# ASSIGNMENT
Take the data below and extract the lines from the one with "Ru 0.218 0.688 -0.699" to the one with "H -0.618 -3.456 2.198", inclusive, exactly as written.
====== RECORD SET ======
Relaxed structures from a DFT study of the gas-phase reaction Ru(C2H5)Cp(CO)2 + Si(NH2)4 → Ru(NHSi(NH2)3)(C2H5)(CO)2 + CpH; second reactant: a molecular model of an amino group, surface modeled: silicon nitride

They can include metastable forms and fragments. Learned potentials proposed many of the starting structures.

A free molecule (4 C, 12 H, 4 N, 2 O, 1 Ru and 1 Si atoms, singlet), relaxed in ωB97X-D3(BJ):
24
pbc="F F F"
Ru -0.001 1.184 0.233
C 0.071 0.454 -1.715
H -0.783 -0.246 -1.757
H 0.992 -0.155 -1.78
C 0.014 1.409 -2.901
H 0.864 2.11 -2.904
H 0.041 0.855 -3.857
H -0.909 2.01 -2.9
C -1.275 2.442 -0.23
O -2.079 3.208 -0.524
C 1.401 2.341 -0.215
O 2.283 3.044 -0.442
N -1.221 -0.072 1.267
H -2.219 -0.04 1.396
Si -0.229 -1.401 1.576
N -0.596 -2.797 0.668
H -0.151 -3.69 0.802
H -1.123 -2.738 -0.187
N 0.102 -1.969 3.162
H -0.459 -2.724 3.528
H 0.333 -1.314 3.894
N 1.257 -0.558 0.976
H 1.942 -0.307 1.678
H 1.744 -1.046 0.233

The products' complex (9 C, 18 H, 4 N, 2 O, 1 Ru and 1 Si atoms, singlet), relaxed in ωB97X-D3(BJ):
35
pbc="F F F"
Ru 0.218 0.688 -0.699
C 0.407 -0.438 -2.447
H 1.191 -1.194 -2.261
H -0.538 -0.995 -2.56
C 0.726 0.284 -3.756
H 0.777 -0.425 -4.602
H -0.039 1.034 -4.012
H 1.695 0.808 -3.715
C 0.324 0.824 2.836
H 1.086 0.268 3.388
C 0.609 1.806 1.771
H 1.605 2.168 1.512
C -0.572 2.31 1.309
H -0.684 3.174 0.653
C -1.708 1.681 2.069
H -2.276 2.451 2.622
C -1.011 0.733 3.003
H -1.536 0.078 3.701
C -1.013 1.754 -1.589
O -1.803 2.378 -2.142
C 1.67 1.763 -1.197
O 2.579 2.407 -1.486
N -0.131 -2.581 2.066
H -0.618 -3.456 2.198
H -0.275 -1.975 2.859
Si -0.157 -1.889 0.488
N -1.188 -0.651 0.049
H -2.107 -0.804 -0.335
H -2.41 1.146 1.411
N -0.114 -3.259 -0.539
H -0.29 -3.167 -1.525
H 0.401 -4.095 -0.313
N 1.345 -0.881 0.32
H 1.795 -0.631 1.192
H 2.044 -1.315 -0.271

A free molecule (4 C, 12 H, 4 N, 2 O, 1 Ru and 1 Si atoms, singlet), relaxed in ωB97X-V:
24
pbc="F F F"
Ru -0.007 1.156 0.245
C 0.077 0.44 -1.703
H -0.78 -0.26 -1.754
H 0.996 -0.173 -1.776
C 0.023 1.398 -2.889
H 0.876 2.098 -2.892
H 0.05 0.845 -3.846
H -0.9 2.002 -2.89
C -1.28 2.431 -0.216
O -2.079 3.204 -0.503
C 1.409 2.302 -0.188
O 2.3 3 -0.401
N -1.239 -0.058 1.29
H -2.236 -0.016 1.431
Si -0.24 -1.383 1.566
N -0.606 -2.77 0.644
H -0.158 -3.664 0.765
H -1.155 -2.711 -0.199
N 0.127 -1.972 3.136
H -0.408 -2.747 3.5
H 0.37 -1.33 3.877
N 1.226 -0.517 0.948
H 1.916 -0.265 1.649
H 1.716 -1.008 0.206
======
====== RECORD SET ======
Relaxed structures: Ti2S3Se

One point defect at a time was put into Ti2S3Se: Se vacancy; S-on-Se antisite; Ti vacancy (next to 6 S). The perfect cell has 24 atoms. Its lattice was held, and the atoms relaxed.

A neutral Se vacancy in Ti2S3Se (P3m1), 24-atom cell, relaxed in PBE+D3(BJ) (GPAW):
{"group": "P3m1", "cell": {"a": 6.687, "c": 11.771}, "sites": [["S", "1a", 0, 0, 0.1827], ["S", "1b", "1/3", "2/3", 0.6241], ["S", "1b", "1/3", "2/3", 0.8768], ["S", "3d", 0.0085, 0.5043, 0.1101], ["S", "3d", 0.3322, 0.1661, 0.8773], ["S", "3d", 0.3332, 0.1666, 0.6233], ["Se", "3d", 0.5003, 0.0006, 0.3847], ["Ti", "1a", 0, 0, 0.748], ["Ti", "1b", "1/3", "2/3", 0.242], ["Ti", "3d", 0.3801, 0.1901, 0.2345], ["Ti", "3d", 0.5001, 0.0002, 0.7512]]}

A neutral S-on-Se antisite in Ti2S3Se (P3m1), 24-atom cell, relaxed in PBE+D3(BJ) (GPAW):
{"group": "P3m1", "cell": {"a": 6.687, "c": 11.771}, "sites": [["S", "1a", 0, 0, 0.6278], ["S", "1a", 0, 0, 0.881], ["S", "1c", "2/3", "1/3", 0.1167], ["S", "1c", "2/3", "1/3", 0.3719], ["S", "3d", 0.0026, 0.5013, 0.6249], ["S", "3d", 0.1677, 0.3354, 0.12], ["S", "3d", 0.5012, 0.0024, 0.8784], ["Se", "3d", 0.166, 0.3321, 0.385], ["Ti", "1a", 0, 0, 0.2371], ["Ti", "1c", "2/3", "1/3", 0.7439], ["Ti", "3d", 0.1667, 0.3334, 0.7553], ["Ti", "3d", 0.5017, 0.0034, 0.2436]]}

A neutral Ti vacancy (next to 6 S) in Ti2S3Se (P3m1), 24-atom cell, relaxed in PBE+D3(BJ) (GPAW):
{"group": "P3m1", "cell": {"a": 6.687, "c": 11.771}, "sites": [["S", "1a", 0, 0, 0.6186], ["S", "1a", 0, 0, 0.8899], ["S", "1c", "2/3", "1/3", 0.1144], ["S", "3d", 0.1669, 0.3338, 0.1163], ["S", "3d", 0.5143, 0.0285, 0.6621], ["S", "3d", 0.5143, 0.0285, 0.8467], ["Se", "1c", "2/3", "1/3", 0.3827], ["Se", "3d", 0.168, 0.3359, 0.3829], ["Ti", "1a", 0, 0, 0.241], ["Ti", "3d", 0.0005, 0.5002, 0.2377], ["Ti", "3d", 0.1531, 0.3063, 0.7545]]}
======
# EXERCISE OUTPUT
Ru 0.218 0.688 -0.699
C 0.407 -0.438 -2.447
H 1.191 -1.194 -2.261
H -0.538 -0.995 -2.56
C 0.726 0.284 -3.756
H 0.777 -0.425 -4.602
H -0.039 1.034 -4.012
H 1.695 0.808 -3.715
C 0.324 0.824 2.836
H 1.086 0.268 3.388
C 0.609 1.806 1.771
H 1.605 2.168 1.512
C -0.572 2.31 1.309
H -0.684 3.174 0.653
C -1.708 1.681 2.069
H -2.276 2.451 2.622
C -1.011 0.733 3.003
H -1.536 0.078 3.701
C -1.013 1.754 -1.589
O -1.803 2.378 -2.142
C 1.67 1.763 -1.197
O 2.579 2.407 -1.486
N -0.131 -2.581 2.066
H -0.618 -3.456 2.198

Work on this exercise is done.